HDF5.jl
HDF5.jl copied to clipboard
Automatic h5_garbage_collect() garbage collection
Good afternoon,
There might be a memory leak in HDF5, related to using driver=Drivers.Core(; backing_store=false).
I created a reduced exampled that can be reproduced as follows:
- generate a docker file including HDF5
# build with -> docker build -t hdf5test:1.0 .
FROM julia:1.11.2
RUN julia -e "import Pkg; Pkg.add([\"HDF5\", \"H5Zblosc\"])"
ENTRYPOINT ["julia"]
- run the following code in the docker container (e.g., run
sudo docker run -it --memory=500m hdf5test:1.0and copy the code ), it will be killed for OOM reason sooner or later
using HDF5
function main()
while true
h5open("abc.h5", "w"; driver=Drivers.Core(; backing_store=false)) do fid
fid["M"] = randn(1000, 1000)
return Vector{UInt8}(fid)
end
# GC.gc() # enabling or diabling doesnt change much
end
return nothing
end
main()
The container memory will immediately jump close to the limit and stay there for a while, for higher memory cap, it will take longer for the container to be killed. Once the container is killed, to be sure it was due to memory, you can docker inspect <containerid>
Best regards, Christian Dengler
Could you see if invokingHDF5.API.h5_garbage_collect() helps?
https://github.com/JuliaIO/HDF5.jl/blob/master/src%2Fapi%2Ffunctions.jl#L67
I did a quick test, including this in the loop seems to stabilize the memory usage. I guess this is not a bug then? Or should this be called automatically somehow?
I would consider this to be a workaround for now.
I need to investigate further how well this is documented upstream in HDF5 itself, and when would be appropriate to call this automatically.
Perhaps a HDF5.gc() would br warranted if this is needed to be called by the a user.
Ok, Ill keep this ticket open in that case
Ideally we should call this when the Julia GC is invoked, but we probably don't want to call it every time an object is freed.
One way to do this would be to add a callback into the Julia GC (so it gets called after the Julia GC is invoked).

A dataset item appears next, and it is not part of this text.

Computed values

MACE-MPA-0+D3(BJ) (machine-learned potential) run on ScGe₂NbO₈ in #82, neutral Nb antisite on the Ge site (site 2 of 2), 24-atom cell, μi = μi(pure element) finished: defect formation enthalpy ΔHf = -2.80 eV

This can be done by calling jl_gc_set_cb_post_gc with a function pointer. The downside is that we can't call actual Julia code, so we would have to write a C shim around it. This is what I did for NVTX.jl:
https://github.com/JuliaGPU/NVTX.jl/blob/main/src/julia.jl
In this case with the do syntax, I think we could call thr HDF5 GC when closing the "file" when we know that file is backed by allocated memory.
Can I help somehow with this issue? I'd like MAT.jl to be in a good state.
Can I help somehow with this issue? I'd like MAT.jl to be in a good state.
Could you see if invoking HDF5.API.h5_garbage_collect() helps?
I'm not sure if the issues are linked. The next step would be to create the high level function.